Background and description of the Gulf of Mexico Marine Debris Project
During the 2005 hurricane season, Hurricanes Katrina and Rita inflicted severe damage on the Gulf of Mexico coastal region and deposited huge amounts of debris over large areas of the Gulf coast. This submerged marine debris posed a hazard to vessel traffic and threatened to adversely affect commercially viable fishing grounds. In response to these issues, Congress appropriated funding in 2006 and again in 2007 to NOAA’s Office of Coast Survey (OCS) and Office of Response and Restoration (OR&R) to survey traditional fishing grounds, map items found, disseminate survey information to assist with removal, and inform the public.
Survey work began in September 2006 in Alabama, Mississippi, and Eastern Louisiana. NOAA’s Office of Coast Survey and its contractors surveyed the area with side-scan sonar locating and marking submerged potential debris items, referred to as contacts. The sonar contacts were mapped and posted on the project website to advise boaters and assist with marine debris removal.
In 2008 these efforts continued in Louisiana. NOAA’s Office of Response and Restoration and Office of Coast Survey cooperated closely with the United States Coast Guard (USCG), Federal Emergency Management Agency (FEMA), and Louisiana Department of Natural Resources to survey offshore areas in Louisiana, mapping new sonar contacts and posting them on the project website. Contacts requiring additional investigation were further evaluated with multi-beam sonar, a technology that provides more accurate target depth and a multi-dimensional view of the item found. Items considered a danger to navigation (DTON) were first listed on this website and reported promptly to the USCG for notification to local mariners, then submitted for updates to navigational charts, where appropriate.
The website served as the primary source of information for stakeholders and the public during the project, and as a record of project activities now that the project is complete. The site provides both static maps and GPS coordinates which can easily be downloaded and printed, and an interactive mapping option where users can zoom into a specific area and select a contact icon to get more information. To encourage use of these products the project undertook a comprehensive outreach effort focused on raising awareness among local users to the survey and mapping efforts, as well as the survey contacts found.

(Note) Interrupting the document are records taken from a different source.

When a neutral Al vacancy in Al3AuHf2 in #166 (24 atoms per supercell) is calculated with DFT (PBE), the electronic DOS in a window of about ±0.4 eV centered on the Fermi energy is 0.755 states/eV per atom.
We ran r2SCAN+rVV10 on Hf substituting for Nb in ReNbSi in #189 (x_Hf = 16.7%) and found that its electronic DOS in a window of about ±0.4 eV centered on the Fermi energy is 0.471 states/eV per atom.
We ran LAK on hexagonal tungsten monocarbide in #187 and found that its electronic DOS in a window of about ±0.4 eV centered on the Fermi energy is 0.123 states/eV per atom.
We ran DFT (PBEsol) on Sr3Ba3KRb in #6 and found that its electronic DOS in a window of about ±0.4 eV centered on the Fermi energy is 1.386 states/eV per atom and its mixing energy relative to RbKBa6 and RbKSr6 in the P-6m2 structure is -0.423 meV atom⁻¹.
When a neutral Sn vacancy (next to 2 S and 4 Se) in a sheet of Sn2TaS3Se3 (27 atoms per supercell) is calculated with DFT (PBE), the electronic DOS in a window of about ±0.4 eV centered on the Fermi energy is 0.211 states/eV per atom.
We ran AM05 on Zr2CSe in R-3m (remark: doubtful) and found that its electronic DOS in a window of about ±0.4 eV centered on the Fermi energy is 0.311 states/eV per atom.
When CsBaSb4 in Pm is calculated with DFT (PBE), the electronic DOS in a window of about ±0.4 eV centered on the Fermi energy is 0.355 states/eV per atom.
When P substituting for N (site 2 of 2) in Ti2HfN3 in #71 (x_P = 6.67%) is calculated with rev-vdW-DF2, the electronic DOS in a window of about ±0.4 eV centered on the Fermi energy is 0.433 states/eV per atom.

Parallel to the NOAA offshore survey effort, the USCG was conducting a large-scale survey and removal effort of Katrina and Rita-related debris items within inshore waterways in cooperation with FEMA, NOAA, state agencies, and parishes. This effort integrated input from multiple stakeholders through a consistent process implemented in each affected parish. Following input provided by parishes on the impacted waterways, a survey was conducted and debris items posing a hazard to navigation in the waterway were located and mapped. After consultation with and evaluation by Federal and state agencies, the debris was passed to the debris removal process. Each debris removal action was evaluated to ensure it met all applicable best environmental practices. Waterway maps, photos, and other content generated by the USCG in support of this effort are also posted on NOAA project website, accessible through the inshore section.